What also wasn't fun was receiving my charity's annual audit report showing a drop in income of nearly 75 percent in private donations. Unlike many international groups, mine (Operation USA) does not accept U.S. Government foreign aid funds; unlike the American Red Cross, we don't have stand-by cost reimbursement contracts when mobilized by government agencies like FEMA or the State Department's USAID after a domestic or international disaster. We don't have their responsibility, it's true; we try to mount a fast, agile disaster response with supplies on hand; but it's a zero sum game every time.

The pot of funds we have access to comes from some of the same folks who donated $6 billion in discretionary money to the endless campaigns -- for media buys, consultants and campaign staff. To think that there was no effect on many nonprofits from so much money being used in campaigns, is fooling yourself.
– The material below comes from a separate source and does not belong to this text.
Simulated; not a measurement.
{"formula": "NaZnF3", "space_group": "Cmcm", "property": "elastic stiffness", "method": {"name": "r²SCAN, from the stresses under strains of about 1% with the atoms relaxed, at 0 K", "program": "dft", "known_error": "In our tests of r²SCAN on semiconductors and insulators without moments, the bulk modulus was typically 6% from the measured one (167 crystals), and the shear modulus 4%, mostly too high (57)."}, "notes": ["The constants are the independent ones, in Voigt's notation, with x along a and y in the plane of a and b.", "The first three moduli are a polycrystal's, as Hill's means of Reuss's and Voigt's bounds, and they give the sound speeds and the Debye temperature. The hydrostatic bulk modulus is a single crystal's, in the limit of zero pressure. The minimum conductivity is Cahill's estimate of what vibrations alone would carry in the same solid fully disordered, at high temperature, and isn't the crystal's.", "An elastically stable crystal can still have unstable vibrations.", "The remaining notes are on the crystal's structure and ground state.", "The gap of a halide in r²SCAN is typically 25 to 35% too narrow, by our tests."], "values": {"bulk_modulus_GPa": 73.4, "shear_modulus_GPa": 31.8, "young_modulus_GPa": 83.4, "poisson_ratio": 0.31, "elastically_stable": true, "elastic_constants_GPa": {"C11": 156, "C12": 43.3, "C13": 35.7, "C22": 98.0, "C23": 55.5, "C33": 147, "C44": 23.1, "C55": 22.4, "C66": 34.9}, "density_g_per_cm3": 4.28, "hydrostatic_bulk_modulus_GPa": 72.5, "bulk_modulus_bounds_GPa": [72.5, 74.4], "shear_modulus_bounds_GPa": [29.8, 33.8], "universal_anisotropy_index": 0.7, "bulk_over_shear_modulus": 2.31, "young_moduli_along_x_y_z_GPa": [136, 71.0, 114], "linear_compressibilities_along_x_y_z_per_TPa": [3.81, 6.6, 3.39], "longitudinal_sound_speed_km_per_s": 5.2, "transverse_sound_speed_km_per_s": 2.73, "mean_sound_speed_km_per_s": 3.05, "debye_temperature_K": 405, "minimum_lattice_thermal_conductivity_W_per_m_K": 1.2}, "measured": ["Measured: bulk modulus 69.88 GPa (synchrotron X-ray diffraction in a diamond anvil cell)."], "structure": {"cell": {"a": 3.034, "b": 10.03, "c": 7.408}, "sites": [["Na", "4c", 0, 0.2541, 0.25], ["Zn", "4a", 0, 0, 0], ["F", "4c", 0, 0.9229, 0.25], ["F", "8f", 0, 0.3697, 0.5598]], "relaxed_in": "r²SCAN", "starting_structure": "a calculated one from the Materials Cloud three-dimensional crystals database, as copied in the data set Massive Atomic Diversity"}, "ground_state": {"method": "r²SCAN", "program": "dft", "energy_above_hull_meV_per_atom": 13, "magnetic_order": "none"}, "notes_on_the_results": {"notes": ["The remaining notes are on the crystal's structure and ground state.", "The crystal lies 13 meV per atom above another structure of this formula, a measured one (COD 1546378) in space group Pnma."]}, "run_times": {"this_property": ["r²SCAN relaxation in a fixed cell for the elastic constants, 6 runs (10 atoms, 160 k-points, 4 steps): 6 to 10 s each on 16 vCPUs (AMD EPYC), summing to 50 s.", "r²SCAN relaxation in a fixed cell for the elastic constants (10 atoms, 160 k-points, 2 steps): 11 s on 4 vCPUs (AMD EPYC).", "Together these used 14 vCPU-minutes."]}}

Just 10 percent of that figure is a huge amount of money if spent for charitable purposes.

Of course there are the odd, social media-driven success stories of the message itself mobilizing massive amounts of money for a worthy cause -- by groups both worthy and unworthy, competent and incompetent, experienced or with mistakes yet to be made.

This is a plea to one and all: please replenish your bank accounts and put 2014 and 2016 election spending on ice while looking to worthy nonprofits in your own communities and make the year-end donations we all count on.